Is it possible make `dask compute` calls without using a Das Prefect Community #ask-community

Is it possible make `dask.compute` calls without u...

Derek

08/27/2024, 4:25 PM

Is it possible make

dask.compute

calls without using a DaskTaskRunner? We’re just using dask ddfs for lazy evaluation of large databases and aren’t actually spinning up a dask server. When I evaluate the df, it runs a flow on each dask partition. However, the last 3 always fail with

Copy code

Crash detected! Execution was cancelled by the runtime environment

I’m not getting additional error messaging that might be helpful for this to debug. But wondering if it’s a limitation with of calling

dask.compute

without using DaskTaskRunner

Nate

08/27/2024, 4:37 PM

hi @Derek - yes!

Is it possible make
dask.compute
calls without using a DaskTaskRunner?

Copy code

In [2]: import dask
   ...: import dask.dataframe as dd
   ...: import pandas as pd
   ...:
   ...: from prefect import flow
   ...:
   ...: def extract_data():
   ...:     data = {'id': [1, 2, 3, 4, 5], 'value': [10, 20, 30, 40, 50]}
   ...:     return dd.from_pandas(pd.DataFrame(data), npartitions=1)
   ...:
   ...: def transform_data(df):
   ...:     df['value'] = df['value'] * 2
   ...:     return df
   ...:
   ...: def load_data(df):
   ...:     return df.compute()
   ...:
   ...: @flow
   ...: def etl_pipeline():
   ...:     return load_data(transform_data(extract_data()))
   ...:
   ...: if __name__ == "__main__":
   ...:     final_df = etl_pipeline()
   ...:     print(final_df)
   ...:
11:36:49.052 | INFO    | prefect.engine - Created flow run 'tuscan-rhino' for flow 'etl-pipeline'
11:36:49.052 | INFO    | prefect.engine - View at <http://0.0.0.0:4200/runs/flow-run/c04bd322-e440-4af2-8a58-82ce9927f09b>
11:36:49.122 | INFO    | Flow run 'tuscan-rhino' - Finished in state Completed()
   id  value
0   1     20
1   2     40
2   3     60
3   4     80
4   5    100

you should be able to just install

dask[distributed]

directly and use it in flows if you want

Nate

08/27/2024, 4:40 PM

this might also be an option for you https://github.com/PrefectHQ/prefect/pull/13537

Derek

08/27/2024, 4:43 PM

The issue with prefect-dask is the versioning conflict we have in our platform (it’s pinned to 2022.4.0).

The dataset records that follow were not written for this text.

DFT results

Formula  Space group  System  Method  Remark  Result
hexagonal Hf2GeN  P63/mmc  (11-20) surface plane, film thickness 6.4 Å  r²SCAN  -  average nearest-neighbor distance ⟨d_NN⟩ 2.287 Å; separation of the film's two opposite outermost atomic planes 5.042 Å; smallest interatomic separation 2.087 Å
V3Ru4Ni  I4/mmm  (100) surface, 10.5 Å film  r²SCAN  -  average nearest-neighbor distance ⟨d_NN⟩ 2.464 Å; separation of the film's two opposite outermost atomic planes 8.685 Å; smallest interatomic separation 2.341 Å
tetragonal Ca5PdAu4  P4/mmm  (110) surface plane, film thickness 7.5 Å  r²SCAN  -  average nearest-neighbor distance ⟨d_NN⟩ 3.017 Å; separation of the film's two opposite outermost atomic planes 5.077 Å; smallest interatomic separation 2.874 Å
tetragonal ordered Hf0.8Zr0.2Co  P4/mmm  (110) surface plane, film thickness 4.4 Å  GGA-PBEsol  -  average nearest-neighbor distance ⟨d_NN⟩ 2.470 Å; separation of the film's two opposite outermost atomic planes 2.305 Å; smallest interatomic separation 2.462 Å
B1 gallium(III) nitride  -  (110) surface plane, film thickness 7.5 Å  r²SCAN  -  average nearest-neighbor distance ⟨d_NN⟩ 2.034 Å; separation of the film's two opposite outermost atomic planes 5.821 Å; smallest interatomic separation 1.997 Å
NiAl2  -  (100) film, about 8 Å thick ({100} on the underlying tetragonal axes), with Si for the outermost Al  GGA-PBEsol  -  average nearest-neighbor distance ⟨d_NN⟩ 2.431 Å; thickness between the outermost atoms 5.978 Å; distance from a substituent to the closest unsubstituted atom of the slab 2.534 Å
KCoCl3  -  (10-10) film, about 12 Å thick (on the ordered crystal's own axes), with Rb for the outermost K  GGA-PBEsol  -  average nearest-neighbor distance ⟨d_NN⟩ 2.561 Å; thickness between the outermost atoms 9.647 Å; distance from a substituent to the closest unsubstituted atom of the slab 3.216 Å
monoclinic Sc3Au2Ga4  C2/m  (001) surface plane, film thickness 21.9 Å  r²SCAN  -  average nearest-neighbor distance ⟨d_NN⟩ 2.659 Å; separation of the film's two opposite outermost atomic planes 20.32 Å; smallest interatomic separation 2.496 Å
orthorhombic perovskite samarium scandate  -  (100) surface plane, film thickness 5.7 Å  GGA-PBEsol  -  average nearest-neighbor distance ⟨d_NN⟩ 2.050 Å; separation of the film's two opposite outermost atomic planes 4.594 Å; smallest interatomic separation 1.979 Å
WRu3  I4/mmm  (100) surface, 3.8 Å film  r²SCAN  -  average nearest-neighbor distance ⟨d_NN⟩ 2.491 Å; separation of the film's two opposite outermost atomic planes 2.546 Å; smallest interatomic separation 2.476 Å
monoclinic Ga4AlAsSb4  Cm  (010) surface plane, film thickness 6.4 Å  HSE  -  average nearest-neighbor distance ⟨d_NN⟩ 2.571 Å; separation of the film's two opposite outermost atomic planes 4.865 Å; smallest interatomic separation 2.432 Å
Cs2AgCuO4  Amm2  (010) surface, 7.8 Å film  HSE  -  average nearest-neighbor distance ⟨d_NN⟩ 2.097 Å; separation of the film's two opposite outermost atomic planes 5.231 Å; smallest interatomic separation 1.820 Å
V3Ga2  -  slab model of the (100) surface, approx. thickness 10 Å, In instead of the outermost Ga  GGA-PBEsol  -  average nearest-neighbor distance ⟨d_NN⟩ 2.489 Å; thickness between the outermost atoms 9.553 Å; distance from a substituent to the closest unsubstituted atom of the slab 2.724 Å
rhombohedral Ti2Cr2C3  R-3m  (10-11) surface plane, film thickness 5.1 Å  GGA-PBEsol  -  average nearest-neighbor distance ⟨d_NN⟩ 1.891 Å; separation of the film's two opposite outermost atomic planes 3.770 Å; smallest interatomic separation 1.801 Å
hexagonal EuHgPb  P63mc  (10-10) surface plane, film thickness 4.3 Å  GGA-PBEsol  -  average nearest-neighbor distance ⟨d_NN⟩ 3.016 Å; separation of the film's two opposite outermost atomic planes 3.197 Å; smallest interatomic separation 2.873 Å
Ba5Ca  -  slab model of the (10-10) surface, t_film ≈ 13 Å, surface ∥ parent {11-20}_hex, Sr replacing the outermost Ba  GGA-PBEsol  -  average nearest-neighbor distance ⟨d_NN⟩ 4.130 Å; thickness between the outermost atoms 10.58 Å; distance from a substituent to the closest unsubstituted atom of the slab 4.095 Å
orthorhombic SrScCuTe3  Cmcm  (110) surface plane, film thickness 4.0 Å  HSE  -  average nearest-neighbor distance ⟨d_NN⟩ 2.689 Å; separation of the film's two opposite outermost atomic planes 2.810 Å; smallest interatomic separation 2.530 Å
rhombohedral InSnBr3  R-3  (0001) surface plane, film thickness 14.2 Å  GGA-PBEsol  -  average nearest-neighbor distance ⟨d_NN⟩ 2.936 Å; separation of the film's two opposite outermost atomic planes 12.73 Å; smallest interatomic separation 2.864 Å
monoclinic At2Br  C2  two-dimensional crystal, 2-layer stack  r²SCAN+D3(BJ)  -  average nearest-neighbor distance ⟨d_NN⟩ 2.858 Å; thickness between the outermost atoms 7.349 Å; average interlayer spacing 4.087 Å
orthorhombic BaCu2Si  Pmmn  (100) surface plane, film thickness 4.2 Å  r²SCAN  -  average nearest-neighbor distance ⟨d_NN⟩ 2.553 Å; separation of the film's two opposite outermost atomic planes 2.568 Å; smallest interatomic separation 2.361 Å
tetragonal Ti2TaMn3  P4/mmm  (110) surface plane, film thickness 6.3 Å  r²SCAN  doubtful  average nearest-neighbor distance ⟨d_NN⟩ 2.584 Å; separation of the film's two opposite outermost atomic planes 4.581 Å; smallest interatomic separation 2.568 Å
V7W2Mo2  C2/m  (100) surface, 16.2 Å film  r²SCAN  -  average nearest-neighbor distance ⟨d_NN⟩ 2.541 Å; separation of the film's two opposite outermost atomic planes 15.59 Å; smallest interatomic separation 2.324 Å
HfPdCu  -  (110) film, about 7 Å thick, with Co for the outermost Cu  GGA-PBEsol  -  average nearest-neighbor distance ⟨d_NN⟩ 2.590 Å; thickness between the outermost atoms 4.762 Å; distance from a substituent to the closest unsubstituted atom of the slab 2.490 Å
orthorhombic HfO2 (hafnium dioxide)  Pmn21  (010) surface plane, film thickness 10.2 Å  HSE  -  average nearest-neighbor distance ⟨d_NN⟩ 2.014 Å; separation of the film's two opposite outermost atomic planes 9.653 Å; smallest interatomic separation 1.975 Å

That’s why I need to explore alternate routes 🙂 Slight modification to the code snippet you provided: We are calling the flow on the ddf, such that when

.compute()

is called, that’s when the flow is executing on the partition

Derek

08/27/2024, 4:44 PM

So the flow is essentially running within dask’s coroutine

Derek

08/27/2024, 4:49 PM

Basically, we’ve set up a highly concurrent flow to speed up our network calls. But this is on a sample of our dataset that runs on pandas, and now we’re trying to replace the longer running call that runs on dask ddfs (since these datasets exceed memory capacity). I was hoping it would be as easy as just swapping out the network call portion with the new flow we’ve built during the

dd.compute()

(also, any tips on how to root cause this error message?)

Nate

08/27/2024, 4:50 PM

are you using prefect 2 or 3? if you're open to it, id recommend 3 bc the engine has been rewritten for performance etc (GA next week) so CoE would be a bit different between the two

Derek

08/27/2024, 4:53 PM

We’re hoping to upgrade to 3 soon but need to upgrade some dependencies (specifically Pydantic) Also, what does CoE refer to here?

Nate

08/27/2024, 4:53 PM

We’re hoping to upgrade to 3 soon but need to upgrade some dependencies (specifically Pydantic)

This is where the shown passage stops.